I am new to Golang and would like to model physical devices for measuring quantities such as light intensity, mass, electric current and so forth. So as a starting point I will define a device struct as follows:

const (
    // Light can be measured in the form of luminosity
    Light             = 1<< iota
    Mass             
    ElectricalCurrent 
)

type PhysicalDevice struct{
   Owner       string
   ID          string
   Description string
}

I am a confused now on how to express the device's capabilities (what it can measure) and the units of measurement. For example I would like to express that a physical device can measure electrical currents in amperes. However, I also want to express that a PhysicalDevice can measure more than one quantity. For example it could measure electrical current and temperature.

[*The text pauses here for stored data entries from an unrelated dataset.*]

{"formula": "low-density a-InGaZnO4 (ρ = 4.75 g/cm³)", "case": "In atom (with a share of the trapped electrons; neighbours O at 2.16, 2.19 and 2.30 Å; nearest metal In at 2.90 Å; 3.25 Å from the defect) at an O vacancy holding one H (charge -1; as H on metal; the missing O was bonded to 2 In and 1 Ga; nearest metals Ga at 1.8 Å, In at 2.2 Å, Zn at 2.7 Å, Ga at 3.0 Å and In at 3.2 Å)", "xc": "r²SCAN", "remark": "not checked against measurements; a learned potential made the glass; it may ionize in a larger cell; metals trap two of the electrons, and in HSE06 such forms are almost never as stable as charge +1; without the cell's charged background, about 0.2 eV higher per unit of positive charge; with the core hole its sign may differ", "initial-state In 1s core-level binding energy shift relative to the In average in the defect-free film [eV]": 0.10, "In 1s binding energy shift in the initial-state approximation, relative to the same atom without the defect [eV]": 0.31}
DFT results

According to r2SCAN meta-GGA, MoBiN3 (Cmcm) (-3% biaxial strain in the (001) plane) (remark: without LO-TO splitting) has a highest zone-center phonon of 895 cm-1.
At the rev-vdW-DF2 level, Te2Se (R3m) (-1.2% biaxial strain in the (0001) plane) (remark: without LO-TO splitting) shows a highest zone-center phonon of 199 cm-1.
According to rVV10, HOF (P212121) (remark: without LO-TO splitting) has a highest zone-center phonon of 3238 cm-1.
According to PET-MAD-S 1.6 (machine-learned potential), Sr2BN2H (R-3m) (remark: without LO-TO splitting) has a highest zone-center phonon of 1721 cm-1.
According to MACE-MPA-0 (machine-learned potential), ZnPdPtSc (I-4m2) (remark: without LO-TO splitting) has a highest zone-center phonon of 227 cm-1.
At the DFT (PBEsol) level, In2NP (P3m1) (-1.5% biaxial strain in the (0001) plane) (remark: without LO-TO splitting) shows a highest zone-center phonon of 528 cm-1.
At the MACE-MPA-0 (machine-learned potential) level, SnInAu6 (P-6m2) (remark: without LO-TO splitting) shows a highest zone-center phonon of 132 cm-1.
At the HSE06 hybrid DFT level, InPt5 (P-62m) (remark: without LO-TO splitting) shows a highest zone-center phonon of 174 cm-1.
According to r2SCAN meta-GGA, ZnCdTl2F6 (P4/mmm) (at 8 GPa) (remark: without LO-TO splitting) has a highest zone-center phonon of 593 cm-1.
According to DFT (PBEsol), ScTaO4 (scandium tantalate) (C2/c) (-3.6% biaxial strain in the (001) plane, other dimensions held) (remark: without LO-TO splitting) has a highest zone-center phonon of 856 cm-1.
According to DFT (PBEsol), Au2BaSi2 (I4/mmm) (remark: without LO-TO splitting) has a highest zone-center phonon of 313 cm-1.
According to rVV10, GaAlMg3Se6 (R3m) (remark: without LO-TO splitting) has a highest zone-center phonon of 344 cm-1.
At the r2SCAN meta-GGA level, zircon-type lutetium orthovanadate (I4_1/amd) (remark: without LO-TO splitting) shows a highest zone-center phonon of 922 cm-1. Experiment gives it a highest zone-centre phonon of 899 cm⁻¹ (Raman).
At the DFT (PBEsol) level, HfCuYS4 (Imma) (remark: without LO-TO splitting) shows a highest zone-center phonon of 362 cm-1.
According to BLYP, BNbO4 (F-43m) (remark: without LO-TO splitting) has a highest zone-center phonon of 1080 cm-1.
At the HISS level, LiRu2Si (Fm-3m) (on the lattice of LiCo2Si) (remark: without LO-TO splitting) shows a highest zone-center phonon of 671 cm-1.
According to DFT (PBEsol), CaHfF6 (Fm-3m) (remark: without LO-TO splitting) has a highest zone-center phonon of 633 cm-1.
According to BLYP+D3(BJ), Cd3BeS4 (P-43m) (+1% biaxial strain in the (001) plane) (remark: without LO-TO splitting) has a highest zone-center phonon of 478 cm-1.
According to DFT (PBEsol), LaScCu2O2Te2 (P4mm) (remark: without LO-TO splitting) has a highest zone-center phonon of 448 cm-1.
At the HSE06 hybrid DFT level, AlGaSc3N5 (I4mm) (on the lattice of Sc3InAlN5) (remark: without LO-TO splitting) shows a highest zone-center phonon of 754 cm-1.
According to DFT-LDA, Ga2Se2Te (R-3m) (-0.5% biaxial strain in the (0001) plane) (remark: without LO-TO splitting) has a highest zone-center phonon of 234 cm-1.
At the r2SCAN meta-GGA level, InTi2C MAX phase (-2.25% uniaxial strain along [0001]) (remark: without LO-TO splitting) shows a highest zone-center phonon of 633 cm-1.
According to DFT (PBEsol), BeCN2 (I-4m2) (-2% uniaxial strain along [001]) (remark: without LO-TO splitting) has a highest zone-center phonon of 2175 cm-1.
According to SevenNet-l3i5 (machine-learned potential), C15 Cr2Zr (remark: without LO-TO splitting) has a highest zone-center phonon of 316 cm-1.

non-crystalline InGaZnO₄, In atom (bonded to 6 O; 2.61 Å from the defect) at interstitial H (charge +1; as a hydroxyl; nearest metals Ga at 2.4 Å, Ga at 2.5 Å, In at 2.5 Å, In at 2.6 Å and Zn at 3.3 Å)
functional: HSE06 on r2SCAN geometries
remark: such values missed their lab check, which had only other elements; a learned potential made the glass
¹¹⁵In C_Q: -87 MHz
Calculated properties

HSE run on BrFeHO (C2/m) finished: sizes of the largest moments within atomic spheres (Fe) = 3.44 μB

With r2SCAN+rVV10, we obtain for Zn3Sn2P4Te (I-4m2) a modulus of rigidity of 38 GPa and a Young's modulus (Y) of 98 GPa.

Calculations on ZrGa2ZnN4 (I-42m, No. 121) with r2SCAN meta-GGA yield a modulus of rigidity of 67 GPa and a Young's modulus (Y) of 179 GPa.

First-principles data

r2SCAN+rVV10 gives Ba₄As₂Te [I4₁/amd, #141] an avg. Bader charge (Ba) of 1.30 e, an avg. Bader charge (As) of -1.86 e and an avg. Bader charge (Te) of -1.48 e.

Ba₂ZnBi₂ (#72), vanadium incorporated on the Zn sublattice
functional: r2SCAN+rVV10 with HSE06 band edges
unpaired electron count at charge +1: 2
unpaired electron count at charge 0: 3

AgTaO3 (R-3c), Ta on Ag's site
functional: r2SCAN with HSE06 band edges
remark: further charges may be stable
(+4/+3) charge transition level above the VBM: 3.36 eV
(+4/+3) charge transition level below the CBM: 0.02 eV
(+3/+2) charge transition level above the VBM: 3.36 eV
(+3/+2) charge transition level below the CBM: 0.01 eV
(+2/+1) charge transition level above the VBM: 3.37 eV
(+2/+1) charge transition level below the CBM: 0.00 eV

bismuth diselenide (312̄) (#12), Se-terminated, with Se, Se and Bi beneath
functional: r2SCAN+rVV10
surface energy σ: 0.42 J m-2

MgW0.75Mo0.25O4 (P2/c), random alloy
functional: r2SCAN meta-GGA
mixing enthalpy: -0.1 meV atom⁻¹
regular-solution interaction parameter: -0.002 eV per shared site
volumetric mass density: 6.34 g/cm3
relative volume deviation from Vegard's law: 0.0 %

First-principles data

Experimentally, AlO3Sc (Pnma) at ambient pressure has a volume of 9.30 Å³/atom (diffraction). At the PBE level, AlO3Sc (R3c) (at 7.5 gigapascals) shows a volume of 9.6 Å³ per atom. According to PBE, FeB-type SiTi (Pnma) (+1% uniaxial strain parallel to [001]) has a density of states within about 0.2 eV of the Fermi level of 0.322 states/eV per atom, an energy relative to the unstrained cell of 1.279 meV/atom and a uniaxial stress, positive in tension of 2.650 GPa. In the lab, CoSi2 (Fm-3m) shows a Young's modulus of 160 GPa, a C11 of 225 GPa (single crystal, 298 K, ultrasonic) and a C12 of 138 GPa (single crystal, 298 K, ultrasonic). At the PBE level, fluorite-type CoSi2 (Fm-3m) shows a density of states within about 0.2 eV of the Fermi level of 0.350 states/eV per atom, a mean Fermi velocity of 7.389 10⁵ m/s, a shear modulus (Hill average) of 66.01 GPa, a Young's modulus (Hill average) of 176.4 GPa, an elastic constant C11 of 238.0 GPa and an elastic constant C12 of 149.6 GPa. At the PET-MAD-S 1.6 (machine-learned potential) level, a 2D form of ordered MoS0.5Se1.5 (under an in-plane biaxial strain of +1.6%) shows an energy relative to the unstrained cell of 6.249 meV/atom and a mean in-plane stress, positive in tension of 1.917 N/m. In the lab, unstrained Te (P3121) shows a band gap of 0.33 eV. At the PBEsol level, Te-I (+1.5% biaxial strain in (10-10), no Poisson relaxation) (remark: doubtful: the gap is so narrow that the bands may be crossed or inverted) shows a calculated smallest direct gap of 0.139 eV. Experiment gives Rb2S (Fm-3m) a volume of 37.31 Å³/atom (diffraction). At the LDA level, antifluorite Rb2S shows a volume of 35.6 Å³ per atom. At the LDA level, Cs2TeSe2 (Cmc21) (+0.8% uniaxial strain along [010]) shows a calculated smallest direct gap of 0.745 eV. According to PBEsol, O6ScSn2Ta (Fm-3m) has a density of 7.046 g/cm³, a mean distance to the nearest neighbour of 2.161 Å, a lattice constant a of 8.079 Å and a mean distance from the Sc site to its 6 nearest neighbours of 2.063 Å. According to Stillinger-Weber (force field), ordered HgSe0.4Te0.6 (C2) (+1.5% (001) biaxial strain) has an energy relative to the unstrained cell of 2.647 meV/atom and a mean in-plane stress, positive in tension of 0.896 GPa. According to MACE-MPA-0 (machine-learned potential), COTi2 (R-3m) has a bulk modulus of 213 GPa. According to PBE, HfMn (P-6m2) (remark: not the ground state) has a density of states within about 0.2 eV of the Fermi level of 0.962 states/eV per atom, a mean Fermi velocity of 2.748 10⁵ m/s, a spin polarisation near the Fermi level of -12.35 %, a shear modulus (Hill average) of 29.53 GPa, a Young's modulus (Hill average) of 80.22 GPa and an elastic constant C11 of 132.2 GPa. As measured, SrCoO2.5 (Ima2) has an ordered moment of 3.12 μB (for Co, give or take 0.13, the larger of two, on the octahedral site, at 10 K, by neutron diffraction, on a powder). At the PBE level, Co2O5Sr2 (P4/mmm) (ferromagnetic (100) planes stacked antiferromagnetically) shows a density of states within about 0.2 eV of the Fermi level of 0.848 states/eV per atom, a spin polarisation near the Fermi level of 27.34 %, a largest spin moment on one atom of 2.059 μB and an energy relative to the ferromagnetic start of 174.4 meV per Co atom.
Simulation summary

Q: What does LDA give for ScSbSe2S [Pm] (remark: doubtful: it includes the strain energy of another functional's geometry)?
A: The energy of mixing from ScSbSe3 and ScSbS3 in the P21/m structure is 5.934 meV/atom.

First-principles data

Al$_{3}$Sc intermetallic [Pm$\bar{3}$m, no. 221], shear displacement of 1/6[11$\bar{2}$] across the (111) slip plane, slip between atomic layers 2.29 Å apart, 3% compression along the plane normal, energies as enthalpies at fixed normal stress by PBEsol on r2SCAN geometries (remark: not checked against measurements) → unstable stacking fault energy (relaxed only along the normal) 704 mJ/m², fault energy after the whole slip (relaxed only along the normal) 660 mJ/m²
Computed values

Formula & Space group & Functional & Result \\
\hline
α-Mg$_2$C$_3$ & - & GGA-PBEsol & Hill-averaged shear modulus G$_H$ 45.19 GPa; VRH Young's modulus 116.9 GPa; Voigt-Reuss-Hill Poisson ratio ν$_{VRH}$ 0.294; polycrystalline longitudinal sound velocity 8.287 km/s; polycrystalline shear wave velocity 4.479 km/s \\
C2H6Mg & P21/c & r2SCAN+D3(BJ)-ATM+SOC & heat of formation -0.11 eV atom⁻¹ \\
ScCo$_2$TaO$_6$ & R3 & MGGAC & maximum local spin moment 2.514 μB \\
HfGeO$_4$ & I$\bar{4}$m2 & HSE & ρ 7.136 g/cm³; mean nearest-neighbor separation 1.919 angstrom; lattice constant a 3.815 angstrom; unit-cell edge length c 10.07 angstrom; average of the 6 shortest interatomic distances from the Hf site 2.061 angstrom \\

The PhysicalDevice's capabilities are not known in advance and can contain an arbitrary combination of capabilities.

I was thinking of using something equivalent to a C++ bitset for expressing the physical quantities a device can measure (would this be the right approach in the first place?).

I did not find the Go bitset type and not sure how to express that. I also need to map the measured physical quantity to a corresponding unit.

Answer 1

You should understand that trying to replicate another language's features in Go is generally regarded as a bad idea. There is a 'go' way of doing things.

You might want to consider iota and bitmask operations like this example on the Go playground. I have included the code here as well (in all its plagiarized glory):

package main

import "fmt"

func main() {
    TestAddFlag()
    TestHasFlag()
    TestClearFlag()
    TestToggleFlag()

    fmt.Println("all tests passed")
}

type Bitmask uint32

func (f Bitmask) HasFlag(flag Bitmask) bool { return f&flag != 0 }
func (f *Bitmask) AddFlag(flag Bitmask)     { *f |= flag }
func (f *Bitmask) ClearFlag(flag Bitmask)   { *f &= ^flag }
func (f *Bitmask) ToggleFlag(flag Bitmask)  { *f ^= flag }

const (
    TESTFLAG_ONE Bitmask = 1 << iota
    TESTFLAG_TWO
    TESTFLAG_THREE
)

func TestAddFlag() {

    var mainFlag Bitmask = TESTFLAG_TWO

    mainFlag.AddFlag(TESTFLAG_THREE)

    if mainFlag&(1<<TESTFLAG_THREE) != 0 {
        panic("failed")
    }

}

func TestClearFlag() {

    var mainFlag Bitmask = TESTFLAG_ONE | TESTFLAG_THREE

    mainFlag.ClearFlag(TESTFLAG_THREE)

    if mainFlag&(1<<TESTFLAG_ONE) != 0 {
        panic("failed")
    }

}

func TestHasFlag() {

    var mainFlag Bitmask = TESTFLAG_ONE | TESTFLAG_THREE

    if !mainFlag.HasFlag(TESTFLAG_THREE) {
        panic("failed")
    }

}

func TestToggleFlag() {
    flag := TESTFLAG_ONE | TESTFLAG_THREE

    flag.ToggleFlag(TESTFLAG_ONE)
    if flag.HasFlag(TESTFLAG_ONE) {
        panic("failed")
    }
    flag.ToggleFlag(TESTFLAG_ONE)
    if !flag.HasFlag(TESTFLAG_ONE) {
        panic("failed")
    }
}

This approach is commonly used in the standard library.